Luis Orellana

Project 7: Development of tools for the analysis of the stability of offshore AC grids and grids rich in power electronic converters Universitat Politècnica De Catalunya.

Watch his work package 2 short video and read the work package reports.

Conference presentations and posters:
Wind Energy Science Conference, Cork, June 2019.
CIGRE Aalborg, June 2019.
HVDC Colloquium, UPC, Barcelona, Sept 2018.

Public work:
Secondary school, Figueres, May 2018.

Cardiff University, summer/autumn 2019.

Catalan Level B2 courses;  ACDC international conference, Coventry (2019);  BIN@Porto (2018). National HVDC Centre, Scotland: RTDS Real-Time Simulation  (2019).  KU Leuven: HVDC Technology and HVDC Grids (EES-UETP) (2018).  Network meetings: Cardiff University (2020), Elia (2019), DTU (2019), Uporto & Efacec (2018) and UPC (2018).

I am an Electromechanical Engineer from Bolivia. I have more than 4 years’ experience in developing high voltage electricity projects and analysing the Bolivian and neighbouring countries’ power systems at the largest stakeholder in generation, transmission and distribution in the Bolivian electricity sector.

I obtained my MSc in Electrical Energy Systems at Cardiff University, which proved to be my biggest academic challenge at that time.  It was the first time I had moved abroad to pursue a higher education degree in a language other than my mother tongue. While I was there, my research project supervisor suggested I publish a paper on my dissertation topic.  It led to my presenting my work titled ‘Fast Frequency Support Control in the GB Power System using VSC-HVDC Technology’ at the 7th IEEE PES Innovative Smart Grid Technologies European conference in Turin, Italy in 2017.

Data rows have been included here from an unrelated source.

Y2SBr2 (space group R-3m); r²SCAN+rVV10; mean in-plane plasma energy ħω_p 3.11 eV
CClY (space group C2/m); r²SCAN+rVV10; mean in-plane plasma energy ħω_p 4.84 eV
LuTe5 (space group P4/nmm); r²SCAN+rVV10; mean in-plane plasma energy ħω_p 8.50 eV
C4Cl4ThY3 (space group Cm); r²SCAN+rVV10; mean in-plane plasma energy ħω_p 4.37 eV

Simulation summary

At the GGA-PBEsol level, alpha-trisilicon tetranitride shows an effective mass of electrons of 0.69 m_0. Experimentally, Si3N4 (amorphous) has an electron mass of 0.5 m_e (film, approximate value).

According to GFN1-xTB (tight binding), ordered Ge0.5Si2.5N4 (R-3m) (at 12 GPa) has an effective mass of electrons of 0.38 m_0.

According to DFT-LDA, octalithium plumbate (Li8PbO6) (R-3) (at 2.5 GPa) has an effective mass of electrons of 0.72 m_0.

At the PBE+D3(BJ) level, ordered MoS0.5Se1.5 (P3m1) (+3% shear strain between [1-100] and [11-20]) (remark: doubtful) shows an effective mass of electrons of 0.56 m_0.

According to PW91+U, monoclinic hafnium(IV) oxide has an effective mass of electrons of 1.48 m_0.

At the GGA-PBEsol level, Mg2CdGe3O6 (Cm) shows an effective mass of electrons of 0.50 m_0.

At the GGA-PBE level, AlLuTa2O8 (P2) shows an effective mass of electrons of 2.60 m_0.

According to PBE+D3(BJ), zinc silicon nitride (ZnSiN2) (R3m) has an effective mass of electrons of 0.22 m_0.

According to GGA-PBE, La3LuO6 (Pm) (remark: doubtful) has an effective mass of electrons of 2.62 m_0.

At the GGA-PBE level, LaYLu2O6 (Pm) shows an effective mass of electrons of 0.57 m_0.

At the LDA (VWN) level, cubic diamond (carbon) (-3% biaxial strain in the (001) plane) shows an effective mass of electrons of 0.40 m_0. Experimentally, unstrained C (diamond, Fd-3m) has an electron mass of 0.386 m_e (single crystal, conductivity, time-resolved cyclotron resonance).

According to GGA-PBEsol, HfSnGe2O8 (Cmm2) (+2.4% biaxial strain in the (010) plane) has an effective mass of electrons of 0.24 m_0.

{"compound": "orthorhombic barium metasilicate (BaSiO3)", "space_group": "#19", "system": "under biaxial strain of +2.4% in the (001) plane, other dimensions fixed", "measured": "unstrained BaSiO3 (P212121): refractive index = 1.67", "method": "HSE06+BSE", "reflectance R at λ = 589 nm [%]": 7.576, "589 nm refractive index": 1.760}
{"compound": "rhombohedral ordered Ga0.6Al0.4P0.8Sb0.2", "space_group": "#160", "system": "ε_biax = -2.25% in the (11-20) plane", "method": "DFT-r2SCAN", "reflectance R at λ = 589 nm [%]": 30.95, "589 nm refractive index": 3.506, "extinction coefficient k at 589 nm": 0.073, "193 nm refractive index": 1.537, "extinction coefficient k at 193 nm": 2.832}
{"compound": "tetragonal Pd5PbAs", "space_group": "#123", "system": "ε_biax = -1.6% in the (001) plane", "method": "OFR2", "reflectance R at λ = 589 nm [%]": 63.81, "589 nm refractive index": 2.806, "extinction coefficient k at 589 nm": 4.066, "193 nm refractive index": 1.496, "extinction coefficient k at 193 nm": 1.794}
{"compound": "cubic germanium diphosphide (GeP2)", "space_group": "#205", "method": "DFT-PBEsol", "reflectance R at λ = 589 nm [%]": 52.70, "589 nm refractive index": 3.960, "extinction coefficient k at 589 nm": 2.981, "193 nm refractive index": 1.092, "extinction coefficient k at 193 nm": 3.007}
{"compound": "tetragonal Hf2RhCu3", "space_group": "#99", "method": "DFT-PBEsol", "reflectance R at λ = 589 nm [%]": 45.30, "589 nm refractive index": 3.624, "extinction coefficient k at 589 nm": 2.263, "193 nm refractive index": 1.371, "extinction coefficient k at 193 nm": 2.334}
{"compound": "cubic Ti3NbAl12", "space_group": "#229", "method": "OFR2", "reflectance R at λ = 589 nm [%]": 49.15, "589 nm refractive index": 3.058, "extinction coefficient k at 589 nm": 2.754, "193 nm refractive index": 0.985, "extinction coefficient k at 193 nm": 3.253}
{"compound": "tetragonal ZrPtGe2", "space_group": "#129", "method": "DFT-PBEsol", "reflectance R at λ = 589 nm [%]": 64.47, "589 nm refractive index": 3.042, "extinction coefficient k at 589 nm": 4.232, "193 nm refractive index": 1.661, "extinction coefficient k at 193 nm": 2.319}
{"compound": "tetragonal Lu2Ni4InSi3", "space_group": "#115", "system": "lattice fixed to that of La2Ni4InSi3", "method": "DFT-PBEsol", "reflectance R at λ = 589 nm [%]": 52.23, "589 nm refractive index": 2.341, "extinction coefficient k at 589 nm": 2.905, "193 nm refractive index": 1.490, "extinction coefficient k at 193 nm": 2.295}
{"compound": "Ti3Fe4Ga", "space_group": "P4/mmm", "system": "+4.5% biaxial strain in the (001) plane, other dimensions held", "method": "DFT-PBEsol", "reflectance R at λ = 589 nm [%]": 59.73, "589 nm refractive index": 4.640, "extinction coefficient k at 589 nm": 3.779, "193 nm refractive index": 1.222, "extinction coefficient k at 193 nm": 2.292}
{"compound": "orthorhombic MgVGaO4", "space_group": "#74", "method": "DFT-PBEsol", "reflectance R at λ = 589 nm [%]": 11.97, "589 nm refractive index": 2.044, "extinction coefficient k at 589 nm": 0.148, "193 nm refractive index": 2.206, "extinction coefficient k at 193 nm": 1.073}
{"compound": "Hf5Si3", "space_group": "P63/mcm", "method": "DFT-r2SCAN", "reflectance R at λ = 589 nm [%]": 53.49, "193 nm refractive index": 2.180, "extinction coefficient k at 193 nm": 2.095}
{"compound": "rock-salt zinc(II) sulfide", "system": "under biaxial strain of -2.4% in the (001) plane, other dimensions fixed", "measured": "unstrained ZnS (phase not stated): refractive index = 2.37 (single value)", "method": "DFT-PBEsol", "reflectance R at λ = 589 nm [%]": 29.77, "589 nm refractive index": 3.402, "extinction coefficient k at 589 nm": 0.009, "193 nm refractive index": 1.475, "extinction coefficient k at 193 nm": 2.550}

Computed values

At the r2SCAN with HSE06 band edges level, the point defect V(O) in Cd7MgO8 in #156 (site 1b at 1/3 2/3 0.89, in the growth that favours it most) (remark: further charges may be stable; Its formation energy is below zero at every Fermi level, so either the crystal takes up this defect in bulk, or a competing phase that would limit it isn't listed) shows a formation energy with Fermi level at valence band top (charge +2) of -2.22 eV, a formation energy with Fermi level at valence band top (charge +1) of -1.05 eV and a formation energy with Fermi level at valence band top (charge 0) of -0.12 eV.
At the HSE06 level, the (1 0 1) facet of SCBO (SrCu2(BO3)2) in #121 (CuO2-terminated, with O beneath, from the bulk band edges) shows an ionization energy of 6.3 eV.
DFT results

substitutional Ga at the Ru site 0.2 Å below the Ru/Si-terminated (110) surface of CsCl-type RuSi / r²SCAN+rVV10 on rescaled rev-vdW-DF2 geometries (remark: the same calculation in rev-vdW-DF2 missed its lab check on pure metals) / substitution energy of Ga for Ru (Ga referenced to gas-phase GaH3 minus 3/2 H2, Ru to solid Ru): -0.16 eV / ΔE_seg (this site minus the equivalent site at 4.2 Å depth): -2.18 eV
crystal & symmetry & case & functional & result \\
\hline
Mn$_{6}$SiB$_{2}$ (111) surface & Immm & - & DFT (r2SCAN) & vacuum work function 4.54 eV \\
rubidium actinium sulfide RbAcS$_{2}$ & R$\bar{3}$m & - & r2SCAN+rVV10, without spin-orbit coupling, over all directions & electron effective mass 0.59 m0 \\
manganese aluminum germanide MnAl$_{2}$Ge & P4/nmm & (112) slab & DFT (r2SCAN) & vacuum work function 4.23 eV \\
K-Pt-Ga compound KPtGa$_{6}$ & P4/mmm & - & r2SCAN+rVV10 & crystal density 6.96 g/cm³; decomposition energy (negative if stable) 10 meV/atom; cohesive energy E$_{c}$ 3.51 eV atom⁻¹; DOS at E$_{F}$ 0.27 per eV per atom \\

DFT results

Task: estimate the LDA result for PbSiS4 [I-4, #82] (remark: doubtful: it relaxed to a cell whose proportions differ from the given one's by over 8%).
Answer: electron effective mass 0.44 m₀

Task: estimate the r²SCAN result for Ga2CuPt2 [P-3m1, #164] (remark: without LO-TO splitting).
Answer: ω_max(Γ) 216 cm-1

Task: estimate the PET-OMat-S (machine-learned potential) result for AlInMn [Pmmm, #47].
Answer: E_form 0.01 eV per atom

Task: estimate the rVV10 result for Ni3Se5O [R3, #146].
Answer: K0 57 GPa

During my work development, I understood the high penetration of HVDC technologies into AC power systems, mostly to connect large off-shore wind farms. This has an impact over the system stability by decoupling the inertia stored in the rotating mass of generators. This effect was something I achieved to mitigate in my work by designing a frequency support control scheme over the HVDC-VSC converters.

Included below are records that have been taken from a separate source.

[PBE] Ta2ZrN3 (space group No. 189), lattice parameters set to Ta2NbN3 values (remark: without LO-TO splitting): top optical phonon = 740 cm⁻¹
[PBEsol] In3GaTe4 (space group I422), -0.8% uniaxial strain along [001]: energy relative to the unstrained cell = 0.370 meV/atom, uniaxial stress, positive in tension = -0.471 GPa
[PBEsol] VTiGe2 (space group Cmmm): density of states within about 0.2 eV of the Fermi level = 0.718 states/eV per atom, mean Fermi velocity = 3.015 10⁵ m/s
[PBE] Li4V2Ga (space group No. 55): net moment = 0.00 μB per atom
[PBEsol] CsCrBr3 (space group No. 12), lattice parameters set to CsCrCl3 values: density of states within about 0.2 eV of the Fermi level = 0.447 states/eV per atom, spin polarisation near the Fermi level = 98.86 %, largest spin moment on one atom = 3.581 μB
[rSCAN] PbCdTe2 (space group P3m1): volume = 41.0 Å³ per atom
[PBEsol] Si3CGe2 (space group No. 8): energy of formation = 0.23 eV per atom
[GFN1-xTB (tight binding)] WMoSe4, sheet, +2% biaxial strain in its plane: mean electron mass = 0.52 electron masses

crystal & symmetry & system & method & remark & result & experiment \\
\hline
Zn2SSe & P-4m2 & -2.4% biaxial strain in the (001) plane & SevenNet-0+D3(BJ) (machine-learned potential) & - & total energy per atom referenced to zero strain 5.350 meV atom⁻¹; average in-plane normal stress (+ tensile, − compressive) -1.718 GPa & - \\
Ba2 Mo1 O6 Zr1 & Fm-3m & - & PBEsol & - & average DOS within approximately ±0.2 eV of the Fermi level 0.380 states/eV per atom; degree of spin polarisation around E$_F$ 22.25 % & - \\
F18 Ge1 Li6 Mn2 & P321 & - & r2SCAN & - & max. atomic spin moment m$_s$ 2.820 μB & - \\
Ba3SrTa2O9 & P-3m1 & -2% biaxial strain in the (11-20) plane & HSE06@PBE & - & calculated direct gap E$_g$,dir 5.253 eV & - \\
K1 La1 O6 Sn2 & Fm-3m & - & PBE & - & min. optical phonon freq. at Γ (imag. as negative) -231.2 cm^-1 & - \\
B2 FeRh & Pm-3m & - & optB88-vdW & - & mean atomic volume 13 Å3/atom & volume = 13.41 Å³/atom (diffraction) \\
Ba1 O6 Sr1 Zr2 & Pmm2 & - & vdW-DF-cx & doubtful: it includes the strain energy of another functional's geometry & ΔE relative to I-42m 13.21 meV atom⁻¹ & - \\
Ge1 Pd2 Si1 & P2$_1$ & (001) biaxial strain, ε = -0.8% & PBEsol & - & average DOS within approximately ±0.2 eV of the Fermi level 0.290 states/eV per atom; total energy per atom referenced to zero strain 0.682 meV atom⁻¹; average in-plane normal stress (+ tensile, − compressive) -0.951 GPa & - \\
Simulation summary

Q: What does HSE06-D3(BJ)//r2SCAN+rVV10 give for the reaction SiH2Cl2(g) → SiH2Cl* + Cl* (dissociative adsorption) at two bonded surface atoms (bare Si and bare Si) on Si(110) surface with its remaining dangling bonds terminated by H (1.25 nm² cell) (remark: r2SCAN+rVV10 missed its lab check on barriers)?
A: The activation barrier relative to the adsorbed state is 0.03 eV, the saddle-point energy relative to the separated reactants is -0.50 eV, the reverse activation barrier E_a(rev) is 1.96 eV and the max(E_j − E_i) over all states i and later states j of the reaction path is 0.03 eV.

Q: What does r2SCAN+rVV10 give for one Sn adatom on free-standing monolayer h-BN carrying a single Stone-Wales defect (where it lands from below) (remark: this method missed its lab check; the atom heals the defect)?
A: The vertical displacement from the sheet midplane, upward positive is -2.72 Å.

Task: estimate the rev-vdW-DF2 result for the AlH2Br/Mo(110) adsorption system (remark: some starts fell apart, so it may be short-lived).
Answer: ΔE_ZPE upon adsorption 0.04 eV, net atoms-in-molecules (AIM) charge of the adsorbate -0.28 e, adsorption-induced work function shift Δφ for a surface area of 1.12 nm² per adsorbate 0.41 eV and largest harmonic frequency of the adsorbed species 1476 cm-1

Task: estimate the r2SCAN+rVV10 result for polar orthorhombic (Pca21) HfO2 with Ce on 6.25% of the cation sites (clamped to the polar phase's (001) plane at +2% biaxial strain, in its own lowest orientation, one quasi-random Hf30Ce2O64 cell) (remark: not checked against measurements).
Answer: energy referenced to the polar Pca21 film -13.0 meV per formula unit

Task: estimate the r2SCAN+rVV10 result for the reaction Si-O + H2 → Si-H + H-O of one molecule with one Si-O bond in porous organosilicate glass (SiCOH) with two methyl groups to three Si (modelled as Si27C18O45H54) (at the bond with the lowest transition state found) (remark: barely checked against measurements; the glass is a bond-switching model; probably about 0.2 eV too low, to judge by coupled cluster on molecules).
Answer: transition-state energy above the molecule's lowest state beside the bond 2.42 eV

Task: estimate the PBEsol result for yttrium–cerium co-doped tetragonal ZrO2 (P42/nmc), on 12.5% and 6.25% of cation sites respectively, with 3.12% of O sites vacant as compensation (stress-free, one quasi-random Zr26Y4Ce2O62 cell) (remark: not checked against measurements).
Answer: calculated electronic band gap (counting any defect levels) 2.11 eV

Task: estimate the harmonic transition-state theory on RPBE//rev-vdW-DF2 result for decomposition of adsorbed Al(CH3)3Cl to adsorbed Al(CH3)2Cl and adsorbed CH3 on the Rh(111) surface (remark: a pose with a barely broken bond is lower; an earlier saddle may be higher).
Answer: log10 of the rate constant of the forward reaction in s⁻¹ at 200 °C 12.0, log10 of the rate constant of the forward reaction in s⁻¹ at 300 °C 12.2 and log10 of the rate constant of the forward reaction in s⁻¹ at 400 °C 12.3

Q: What does PBEsol give for wurtzite AlN co-doped with Mg (16.7% of cation sites) and Ta (8.33% of cation sites) ((0001) film at -3% biaxial strain, one quasi-random Al36Mg8Ta4N48 cell, lowest unconstrained path found for polarization reversal in 48 formula units) (remark: not checked against measurements)?
A: The activation barrier for ferroelectric switching is 89.9 meV per formula unit.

The opportunity presented as an Early State Researcher is very exciting and challenging. By being trained in specialised software, I have simulated, averaged and switched HVDC-VSC models in MATLAB and PSCAD and validated them in an experimental test rig. I believe that I can contribute to InnoDC both with my academic and professional experience. Moreover, I am very enthusiastic about developing my knowledge and new skills.

There is plenty of research to still be done, such as the one I would like to undertake. I believe the future of HVDC technologies is promising and a key enabler towards renewable energy integration.